Vice President Joe Biden recently said that President Obama could use executive orders to advance gun control measures. Nancy Pelosi and Harry Reid have both said they would support President Obama if he overrode the debt ceiling by executive order.
Should this be cause for concern? Absolutely. It goes against the basic founding principles of the US Constitution. Our founding fathers separated legislative, executive, and judicial power into three separate branches of government to make it harder for one man to abuse power. The legislative branch (Congress) has the power to write the law, the executive branch has the power to enforce the law as written by Congress, and the judicial branch has the power to interpret the law. The president does not have the power to change laws without Congressional approval, and that is by design. Giving that much power to one man would be a mistake that would threaten the personal liberty of every American, which is why the Constitution does not allow it.

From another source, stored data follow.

Formula & Symmetry & Case & Functional & Remark & Surface energy [J/m2] \\
\hline
DyNi4B & P6/mmm & (10-11) facet, no spin & r2SCAN & - & 2.19 \\
KNaSb2Se4 & P-1 & (01-1) facet & r2SCAN+rVV10 & - & 0.29 \\
Ca2Ir2In & Immm & (001) facet & PBEsol & - & 0.90 \\
W5Mo & Cmmm & (131) facet & r2SCAN+rVV10 & - & 3.84 \\
CuSbS2 & C2/c & (111) facet & r2SCAN+rVV10 & - & 0.43 \\
TlSb2I3 & C2/m & (20-1) surface & r2SCAN+rVV10 & - & 0.18 \\
La5Ge3N & P4/ncc & (201) surface & PBEsol & - & 0.95 \\
Nb2RhB2 & P4/mnc & (310) surface & r2SCAN & - & 2.81 \\
Cu2Al2Te3Se & C2 & (001) facet & r2SCAN+rVV10 & - & 0.57 \\
La3InO6 & Cmc21 & (221) facet & r2SCAN & - & 0.93 \\
Mg4CdSe5 & P3m1 & (01-11) facet & r2SCAN+rVV10 & perhaps lowered by a distortion & 0.66 \\
KTlS & Pnma & (101) facet & PBEsol & - & 0.20 \\
tetragonal CrB & - & (114) facet, no spin & PBEsol & - & 3.65 \\
Nd2BiO2 & I4/mmm & (101) facet & r2SCAN+rVV10 & - & 0.97 \\
Fe2Pd & Fd-3m & (111) surface & r2SCAN & - & 2.07 \\
KNi2CoO6 & C2/m & (001) facet, no spin & r2SCAN+U & may be polar & 1.06 \\
PtSiS & P213 & (100) facet & r2SCAN+D4 & - & 1.47 \\
Ca2Ga2O5 & Ima2 & (211) surface & r2SCAN & - & 1.39 \\
AgZnAuSiTe4 & I-4 & (101) surface & r2SCAN & - & 0.25 \\
Y3ScO6 & R-3 & (0001) facet & r2SCAN & - & 1.42 \\
Mg2AlSbN4 & I-4 & (110) surface & r2SCAN & - & 2.59 \\
YZr2B6 & P6/mmm & (10-12) facet & r2SCAN & - & 2.87 \\
CdGa6As4Se4 & F-43m & (100) surface & r2SCAN+rVV10 & - & 0.73 \\
Ba6ThO8 & Fm-3m & (110) facet & r2SCAN & - & 0.69 \\
ScInS2 & R-3m & (0001) facet & r2SCAN+rVV10 & may be polar & 0.67 \\
TiGeO4 & I-4m2 & (112) facet & r2SCAN & - & 1.08 \\
CsYZnTe3 & Cmcm & (010) facet & r2SCAN & - & 0.22 \\
GaAlO3 & R3c & (10-14) facet & r2SCAN & may be polar & 1.99 \\
CaV2O6 & P-3 & (11-20) facet & r2SCAN & - & 0.38 \\
ZrP2O6S & I-42d & (110) surface & r2SCAN+rVV10 & - & 0.62 \\
Mn3Co4Ge & I4/mmm & (100) facet & r2SCAN & - & 2.20 \\
Cd2Ge2As3P & C2 & (110) facet & r2SCAN+rVV10 & - & 0.83 \\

President Obama has consistently flouted the limitations placed on his office by the Constitution with illegal “recess” appointments when Congress is in session, failing to get Congressional authorization for the military action in Libya, effectively implementing the DREAM Act by executive order even though it failed to pass Congress. Obama thinks that if Congress won’t give him what he wants, he has the power to make the law himself.
The truly disturbing thing about all of this, however, is that President Obama did not come up with this idea. The abuse of executive power is a long and bipartisan tradition. President Bush authorized illegal warrantless NSA surveillance by executive order. FDR made illegal seizures of gold and illegally interned Japanese Americans in camps by executive order. In 1952, The Supreme Court ruled in Youngstown Sheet & Tube Co. v. Sawyer that presidents cannot use executive power except where authorized by the Constitution or by legislation passed by Congress because of overreaches made by President Truman in dealing with a steel strike. The fact that presidents of both parties have abused their power by executive order, however, does not make Obama’s choice to do so right, legal, or constitutional.
Right now Republicans cry foul over Obama’s overreaching of executive power; when there is a Republican in the White House the Democrats do the same. What is needed isn’t more partisan bickering but a commitment to the basic principles of our Constitution. There is a separation of powers. Presidents don’t get to dictate the law. When Congress doesn’t give a president what he wants, he has the right to take his case to the public and try to get them to influence their legislators. He does not have the right to circumvent the Constitution by making his own laws with the stroke of a pen.